* **Problem details**
Using the text excerpt on screening a provider, please answer these short questions.
1. How many phases does the protocol have?
2. What does Phase 1 cost?
3. Which three latency figures should a good answer to Q1 give?
━━ Text excerpt ━━
The gaps show up later. Under a PumpFun launch. During an epoch boundary. At 2am when the stream drops and the reconnection logic takes 40 seconds instead of 2. We don't know this from theory. We know it from watching teams discover it in production and then come to us to describe what broke.
We've built this protocol from what we watch serious operators do before they commit. Three phases. Specific tests. Measurable criteria. If a provider passes all three, you have enough signal to make a real decision.
01Phase 1: Pre-Contract Screening#
This phase costs nothing. It's what you do before signing up for any trial. Five questions that filter out bad fits in under an hour.
The Five Questions
Q1: “What is your p99 stream latency during high-traffic events?”
Why it matters: average latency is useless. During a token launch or liquidation cascade, p99 defines whether your bot catches the event or misses it. Any provider who gives you only the average is hiding the number that matters.
What a good answer looks like: specific figures for p50, p95, and p99 measured over a defined period. Not “under 100ms.” Actual numbers with a measurement window attached.
Q2: “What happens if I miss events. Can I replay them?”
Why it matters: network blips happen. Your process restarts. If you miss a slot window and can't replay, you have a permanent gap. For indexers and analytics systems, there's no recovering it after the fact.
What a good answer looks like: a specific replay window, such as 30 days of historical blocks accessible via the same interface or an adjacent API.
━━━
━━ Recorded data ━━
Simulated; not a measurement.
{"formula": "Rh6Ge2Si", "space_group": "P-62m", "property": "relaxed structure and formation energy", "method": {"name": "r²SCAN", "program": "dft", "known_error": "On alloys and other crystals with few anions or none in our tests, it missed measured formation enthalpies by 0.05 eV per atom and volumes by 1.5% on average. Its competing phases and elements may have used any of our builds. Put on one zero, their energies agreed within 0.13 meV per atom in nine of ten, but about one magnetic run in fifty ended in another state."}, "notes": ["A learned potential took the relaxation's first steps, and DFT finished it. No distortion of lower symmetry was looked for, except any that an order of spins or orbitals brings, so the crystal may be unstable against one.", "The hull is built from a list of measured and predicted phases of these elements, in the same method. Most of those were relaxed by a learned potential and then loosely by DFT, which in a few left the potential's cell as it was.", "In our tests the cohesive energies of 22 transition metals missed by 0.4 eV per atom on average, and a compound carries its elements' errors in proportion.", "The states at the Fermi level are averaged over about 0.1 eV.", "A label such as Rh1 counts that element's sites, in the structure's order.", "The formation energy is relative to fcc Rh, diamond Ge and diamond Si.", "Our list of phases has no other structure of this formula, so none was compared."], "values": {"formation_energy_eV_per_atom": -0.49, "energy_above_hull_meV_per_atom": 71, "cohesive_energy_eV_per_atom": 5.5, "band_gap_eV": 0.0, "states_at_fermi_level_per_eV_per_atom": 0.81, "unenhanced_sommerfeld_coefficient_mJ_per_K2_per_mol_of_atoms": 1.91, "density_g_per_cm3": 10.41, "volume_Å3_per_atom": 14.02, "magnetic_order": "none", "dimensions_of_bonding": 3, "is_polar": false, "nearest_neighbours_Å": {"Rh–Ge": 2.38, "Rh–Si": 2.44}, "neighbours": {"Rh1": "2 Ge at 2.38 Å, 2 Si at 2.44 Å and 8 Rh (2 at 2.74, 4 at 2.86 and 2 at 2.88 Å) [distorted cuboctahedron]", "Rh2": "1 Si at 2.47 Å, 4 Ge at 2.67 Å and 6 Rh (4 at 2.86 and 2 at 2.88 Å)", "Ge": "9 Rh (3 at 2.38 and 6 at 2.67 Å) [tricapped trigonal prism]", "Si": "9 Rh (6 at 2.44 and 3 at 2.47 Å) [tricapped trigonal prism]"}, "shortest_distances_of_other_pairs_Å": {"Ge–Ge": 3.61, "Si–Si": 3.72}, "lowest_mixture_of_other_formulas": [{"formula": "Rh2Ge", "space_group": "Pnma", "share_of_atoms": 0.667, "formation_energy_eV_per_atom": -0.468, "structure_is_from": "the Materials Project"}, {"formula": "Rh2Si", "space_group": "Pnma", "share_of_atoms": 0.333, "formation_energy_eV_per_atom": -0.748, "structure_is_from": "the Materials Project"}], "energy_above_that_mixture_meV_per_atom": 71}, "structure": {"cell": {"a": 6.255, "c": 3.725}, "sites": [["Rh", "3f", 0.2525, 0, 0], ["Rh", "3g", 0.6043, 0, 0.5], ["Ge", "2c", "1/3", "2/3", 0], ["Si", "1b", 0, 0, 0.5]], "relaxed_in": "r²SCAN", "before_relaxation": {"source": "a calculated one from the Open Quantum Materials Database", "space_group": "P-62m", "cell": {"a": 6.318, "c": 3.744}, "sites": [["Rh", "3f", 0.2519, 0, 0], ["Rh", "3g", 0.6036, 0, 0.5], ["Ge", "2c", "1/3", "2/3", 0], ["Si", "1b", 0, 0, 0.5]]}}, "notes_on_the_results": {"notes": ["No lower state came from starting with parallel or opposed spins."]}, "run_times": {"relaxation_and_ground_state": ["The learned potential PET-MAD, first guess at the structure, which DFT may not use (9 atoms): 13 s on 4 vCPUs (AMD EPYC).", "r²SCAN single point, 9 runs (9 atoms): from 11 s (360 k-points, light settings) to 31 s (360 k-points, spin-polarised, light settings) on 4 vCPUs (AMD EPYC), summing to 3.0 min.", "r²SCAN single point, 2 runs (18 atoms, 180 k-points, spin-polarised, light settings): 12 to 19 s each on 16 vCPUs (AMD EPYC).", "r²SCAN relaxation (9 atoms, 360 k-points, 5 steps): 19 s on 4 vCPUs (AMD EPYC).", "r²SCAN single point with band energies (9 atoms, 539 k-points, bands at 180 k-points): 11 s on 16 vCPUs (AMD EPYC).", "Together these used 25 vCPU-minutes."]}}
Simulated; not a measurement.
{"material": "amorphous Ti₀.₉Hf₀.₁O₂ on monolayer MoS₂", "family": "amorphous insulators on monolayer channels", "design": {"channel": "MoS2", "host": "Ti", "guest": "Hf", "share": 0.1, "nitrogen": 0}, "what": "one cell of amorphous Ti₀.₉Hf₀.₁O₂", "formula": "Hf3Ti31O68", "method": "Quenched from the melt with the learned potential PET-MAD, which also gave the vibrations, and relaxed with its cell in r²SCAN (our DFT code). The gap with vibrations is from one snapshot, so its difference from the gap at rest is noisy. A gap is at Γ. It passes over one filled level for every 20 anions, and up to as many empty ones that are spread over fewer than ten atoms. The optical permittivity is from r²SCAN in VASP.", "check_against_measurements": {"summary": "This method failed its check, against 20 barriers for holes by photoemission on MoS₂ and WS₂ of one or more layers. A change of insulator was 1.31 eV off (root mean square), where 0.5 was allowed and predicting no change gives 1.28. The values were 1.0 eV off, and the worst, one each of TiO₂ and ZnO, 2.5 eV. Three changes of channel on silica were 0.95 eV off, against 0.57. Six conduction edges by internal photoemission were from 0.4 eV too low to 1.4 eV too high. These figures are from before hydrogen was tethered to the anions in the melt. The channel's gap, which the barrier for electrons subtracts, is unchecked, as are the density, the permittivity and the bonds.", "properties": {}}, "caveats": ["By our own rule, a cell is partly crystallised if its cations' strongest Bragg peak is over half a perfect crystal's. Glassy ones have 0.15 to 0.4 of it, and some lie between.", "The hybrid's gaps of these glasses can miss those of real films by about 2 eV either way. Silica's is 9.9 eV against a measured 8.9 (Afanas'ev and Stesmans, 2000)."], "quench_ps": 14.7, "partly_crystallised": false, "gap_ev": {"r2scan": 3.363, "hse06": 4.571, "dielectric_dependent_pbe0": 4.957, "dielectric_dependent_pbe0_with_vibrations": 4.588}, "cations": {"Hf": {"anions_around": 6.667, "median_bond_angstrom": 2.102}, "Ti": {"anions_around": 5.129, "median_bond_angstrom": 1.903}}, "largest_force_left_ev_angstrom": 0.031, "structure_from_learned_potential": {"lattice_angstrom": [[10.931, 0.0, 0.0], [0.0, 10.931, 0.0], [0.0, 0.0, 10.931]], "sites_fractional": [["O", 0.7307, 0.4314, 0.577], ["Ti", 0.6831, 0.2598, 0.5575], ["Ti", 0.0984, 0.657, 0.0835], ["O", 0.0762, 0.7246, 0.5358], ["Ti", 0.9175, 0.9549, 0.2847], ["O", 0.596, 0.7942, 0.7989], ["O", 0.3869, 0.1454, 0.77], ["Ti", 0.958, 0.2408, 0.4067], ["O", 0.3646, 0.5238, 0.3807], ["O", 0.5142, 0.2488, 0.5381], ["Ti", 0.1812, 0.2921, 0.0741], ["O", 0.7783, 0.9129, 0.8825], ["O", 0.4954, 0.0162, 0.0589], ["O", 0.0091, 0.3028, 0.1172], ["O", 0.7107, 0.6084, 0.7385], ["Ti", 0.3756, 0.7364, 0.1028], ["O", 0.4779, 0.683, 0.5699], ["O", 0.9569, 0.2885, 0.5676], ["Ti", 0.7615, 0.1056, 0.7888], ["O", 0.8935, 0.9646, 0.1164], ["O", 0.129, 0.6455, 0.2572], ["Ti", 0.1132, 0.6913, 0.7336], ["O", 0.2615, 0.8501, 0.1185], ["O", 0.8741, 0.0552, 0.6702], ["O", 0.431, 0.9327, 0.6803], ["O", 0.9355, 0.1191, 0.2785], ["O", 0.2786, 0.6088, 0.0504], ["O", 0.7175, 0.1307, 0.1229], ["O", 0.7871, 0.1639, 0.4631], ["O", 0.5296, 0.2773, 0.9644], ["Ti", 0.905, 0.7466, 0.5474], ["Ti", 0.2583, 0.5301, 0.8842], ["Ti", 0.5471, 0.8197, 0.6226], ["O", 0.1856, 0.5368, 0.7166], ["O", 0.0707, 0.8857, 0.3048], ["O", 0.0018, 0.7813, 0.0472], ["O", 0.1003, 0.1034, 0.0625], ["Ti", 0.6527, 0.6481, 0.2106], ["O", 0.1168, 0.2667, 0.3534], ["Ti", 0.6248, 0.3821, 0.0564], ["O", 0.3087, 0.7715, 0.4005], ["O", 0.2292, 0.8023, 0.7444], ["O", 0.221, 0.4001, 0.1887], ["O", 0.1313, 0.0276, 0.7318], ["O", 0.6666, 0.8789, 0.0913], ["Ti", 0.4568, 0.1066, 0.6244], ["Ti", 0.2407, 0.0259, 0.0943], ["O", 0.0729, 0.0954, 0.4917], ["O", 0.7979, 0.7357, 0.2015], ["Ti", 0.0333, 0.1315, 0.6486], ["Ti", 0.775, 0.4471, 0.7452], ["O", 0.7498, 0.5073, 0.2269], ["Ti", 0.7483, 0.4911, 0.4085], ["Ti", 0.6241, 0.0272, 0.1931], ["O", 0.4868, 0.7209, 0.2354], ["Ti", 0.4399, 0.6652, 0.4043], ["O", 0.5294, 0.349, 0.1923], ["O", 0.3053, 0.9881, 0.9258], ["Ti", 0.5936, 0.909, 0.9445], ["Ti", 0.8354, 0.8088, 0.0557], ["O", 0.8996, 0.3878, 0.3407], ["O", 0.7443, 0.8252, 0.6216], ["O", 0.8707, 0.1508, 0.9008], ["O", 0.4176, 0.5473, 0.8469], ["Ti", 0.8973, 0.4269, 0.1674], ["Ti", 0.5082, 0.2748, 0.3382], ["O", 0.6557, 0.3457, 0.3933], ["O", 0.7354, 0.2685, 0.7305], ["Hf", 0.7385, 0.9833, 0.5016], ["O", 0.895, 0.8865, 0.4545], ["Ti", 0.2266, 0.1355, 0.4005], ["Ti", 0.1471, 0.7575, 0.3763], ["O", 0.5839, 0.5602, 0.0715], ["Hf", 0.9009, 0.1523, 0.0788], ["Ti", 0.2782, 0.9638, 0.7679], ["Ti", 0.4483, 0.14, 0.9393], ["O", 0.8541, 0.6151, 0.4705], ["O", 0.1387, 0.4531, 0.492], ["O", 0.2065, 0.383, 0.9384], ["O", 0.9793, 0.5427, 0.0874], ["Ti", 0.7814, 0.7694, 0.7878], ["O", 0.6224, 0.6093, 0.3771], ["O", 0.3369, 0.2793, 0.3803], ["Ti", 0.2332, 0.4139, 0.3588], ["O", 0.1224, 0.6475, 0.8983], ["O", 0.3186, 0.1835, 0.0575], ["O", 0.5328, 0.1182, 0.3058], ["O", 0.7381, 0.9665, 0.3125], ["Hf", 0.5824, 0.6134, 0.8871], ["O", 0.7904, 0.3338, 0.0752], ["O", 0.6749, 0.4483, 0.8917], ["O", 0.5731, 0.9013, 0.4829], ["O", 0.9373, 0.4657, 0.7373], ["O", 0.5997, 0.0607, 0.8644], ["O", 0.6385, 0.0838, 0.6305], ["O", 0.3257, 0.083, 0.5257], ["Ti", 0.0739, 0.4051, 0.6423], ["O", 0.1317, 0.2682, 0.7035], ["O", 0.9411, 0.7404, 0.7259], ["O", 0.7641, 0.6943, 0.9475], ["O", 0.2565, 0.0567, 0.263], ["O", 0.48, 0.7681, 0.9799]]}, "structure_after_r2scan": {"lattice_angstrom": [[10.705, 0.026, 0.109], [0.026, 11.471, -0.119], [0.109, -0.119, 10.94]], "sites_fractional": [["O", 0.7281, 0.4311, 0.5767], ["Ti", 0.686, 0.2637, 0.5569], ["Ti", 0.0896, 0.6391, 0.0893], ["O", 0.0693, 0.7205, 0.5319], ["Ti", 0.9293, 0.9548, 0.2898], ["O", 0.5887, 0.8042, 0.8027], ["O", 0.4004, 0.1618, 0.7691], ["Ti", 0.9577, 0.2331, 0.4042], ["O", 0.354, 0.5224, 0.3972], ["O", 0.5173, 0.2507, 0.5403], ["Ti", 0.1897, 0.3106, 0.0709], ["O", 0.7879, 0.8993, 0.8984], ["O", 0.4922, 0.0323, 0.0638], ["O", 0.0173, 0.2771, 0.1016], ["O", 0.7076, 0.6149, 0.7387], ["Ti", 0.3737, 0.7333, 0.1108], ["O", 0.4854, 0.6987, 0.5692], ["O", 0.9573, 0.286, 0.5656], ["Ti", 0.7584, 0.1251, 0.7853], ["O", 0.8985, 0.9471, 0.1261], ["O", 0.125, 0.6503, 0.2559], ["Ti", 0.1023, 0.6824, 0.7338], ["O", 0.2805, 0.8585, 0.1266], ["O", 0.8758, 0.0645, 0.6678], ["O", 0.4224, 0.9429, 0.6775], ["O", 0.9558, 0.1095, 0.2755], ["O", 0.27, 0.6189, 0.0461], ["O", 0.7439, 0.1349, 0.1301], ["O", 0.7901, 0.1641, 0.4616], ["O", 0.5339, 0.273, 0.9604], ["Ti", 0.896, 0.7456, 0.5456], ["Ti", 0.2525, 0.5383, 0.8775], ["Ti", 0.5472, 0.8316, 0.6246], ["O", 0.1806, 0.5358, 0.7139], ["O", 0.0829, 0.8856, 0.3115], ["O", 0.9829, 0.7537, 0.0663], ["O", 0.1045, 0.0464, 0.048], ["Ti", 0.6427, 0.6267, 0.2136], ["O", 0.121, 0.2671, 0.3509], ["Ti", 0.6171, 0.3871, 0.0442], ["O", 0.3083, 0.7652, 0.4073], ["O", 0.2171, 0.7951, 0.7466], ["O", 0.2229, 0.4096, 0.1923], ["O", 0.1402, 0.0315, 0.7238], ["O", 0.6635, 0.8997, 0.0952], ["Ti", 0.4575, 0.1137, 0.6221], ["Ti", 0.2588, 0.0195, 0.0888], ["O", 0.077, 0.1012, 0.4882], ["O", 0.7591, 0.7352, 0.2001], ["Ti", 0.0393, 0.1359, 0.6476], ["Ti", 0.7652, 0.4592, 0.7401], ["O", 0.7678, 0.5091, 0.232], ["Ti", 0.7505, 0.488, 0.407], ["Ti", 0.639, 0.0415, 0.1964], ["O", 0.4789, 0.7017, 0.2444], ["Ti", 0.4351, 0.6556, 0.412], ["O", 0.531, 0.3562, 0.1907], ["O", 0.3268, 0.9846, 0.9164], ["Ti", 0.5828, 0.9183, 0.9544], ["Ti", 0.8215, 0.8048, 0.0592], ["O", 0.9004, 0.3694, 0.3336], ["O", 0.7421, 0.8342, 0.6275], ["O", 0.873, 0.1427, 0.9015], ["O", 0.4118, 0.5662, 0.8402], ["Ti", 0.8962, 0.4053, 0.1622], ["Ti", 0.5147, 0.2818, 0.3341], ["O", 0.6623, 0.3439, 0.3931], ["O", 0.7396, 0.2763, 0.7305], ["Hf", 0.7452, 0.9907, 0.5076], ["O", 0.893, 0.8802, 0.4538], ["Ti", 0.2323, 0.1426, 0.3937], ["Ti", 0.1456, 0.7565, 0.3783], ["O", 0.5785, 0.5558, 0.0697], ["Hf", 0.9291, 0.1187, 0.0705], ["Ti", 0.2719, 0.9451, 0.7662], ["Ti", 0.4488, 0.1444, 0.9329], ["O", 0.8438, 0.6164, 0.4716], ["O", 0.129, 0.4469, 0.4952], ["O", 0.2142, 0.3971, 0.9373], ["O", 0.992, 0.5112, 0.0893], ["Ti", 0.7735, 0.7771, 0.7927], ["O", 0.6117, 0.5849, 0.3807], ["O", 0.3413, 0.285, 0.3807], ["Ti", 0.2311, 0.4094, 0.3642], ["O", 0.108, 0.6446, 0.896], ["O", 0.3047, 0.1888, 0.0402], ["O", 0.5388, 0.1318, 0.3015], ["O", 0.7449, 0.9795, 0.3189], ["Hf", 0.5798, 0.6215, 0.8889], ["O", 0.7802, 0.3479, 0.0607], ["O", 0.6558, 0.4553, 0.8801], ["O", 0.5762, 0.9178, 0.4919], ["O", 0.9329, 0.4681, 0.736], ["O", 0.609, 0.0572, 0.8671], ["O", 0.6408, 0.0949, 0.6338], ["O", 0.3308, 0.0942, 0.5173], ["Ti", 0.0675, 0.3993, 0.6449], ["O", 0.1274, 0.2685, 0.7084], ["O", 0.9328, 0.7354, 0.7215], ["O", 0.7541, 0.6951, 0.9489], ["O", 0.2629, 0.0689, 0.2534], ["O", 0.4875, 0.7676, 0.9954]]}, "run_times": ["r²SCAN and HSE06 on the channel in our DFT code, 2 runs (3 to 12 atoms): 8 to 30 s each on 16 vCPUs (AMD EPYC, Intel Xeon).", "melt, quench and vibrations of the glass with PET-MAD, 6 runs (102 atoms): 2,514 to 2,715 s each on 4 vCPUs (AMD EPYC).", "r²SCAN relaxation of the glass in our DFT code, 6 runs (102 atoms): 183 to 696 s each on 16 vCPUs (AMD EPYC, Intel Xeon).", "levels of the glass in our DFT code, once with HSE06 and twice with dielectric-dependent PBE0, 6 runs (102 atoms): 294 to 531 s each on 16 vCPUs (AMD EPYC, Intel Xeon).", "melt and quench of the film with PET-MAD, 16 runs (126 atoms): 794 to 2,657 s each on 4 vCPUs (AMD EPYC, Intel Xeon).", "relaxation of the sheet on the film with PET-MAD and D3, 16 runs (162 atoms): 258 to 628 s each on 4 vCPUs (AMD EPYC, Intel Xeon).", "r²SCAN+rVV10 relaxation of the stack in our DFT code, 16 runs (162 atoms): 73 to 143 s each on 16 vCPUs (AMD EPYC, Intel Xeon)."]}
━━━
* **Reply to the exercise**
1. Three.
2. Nothing.
3. p50, p95, and p99, measured over a defined period.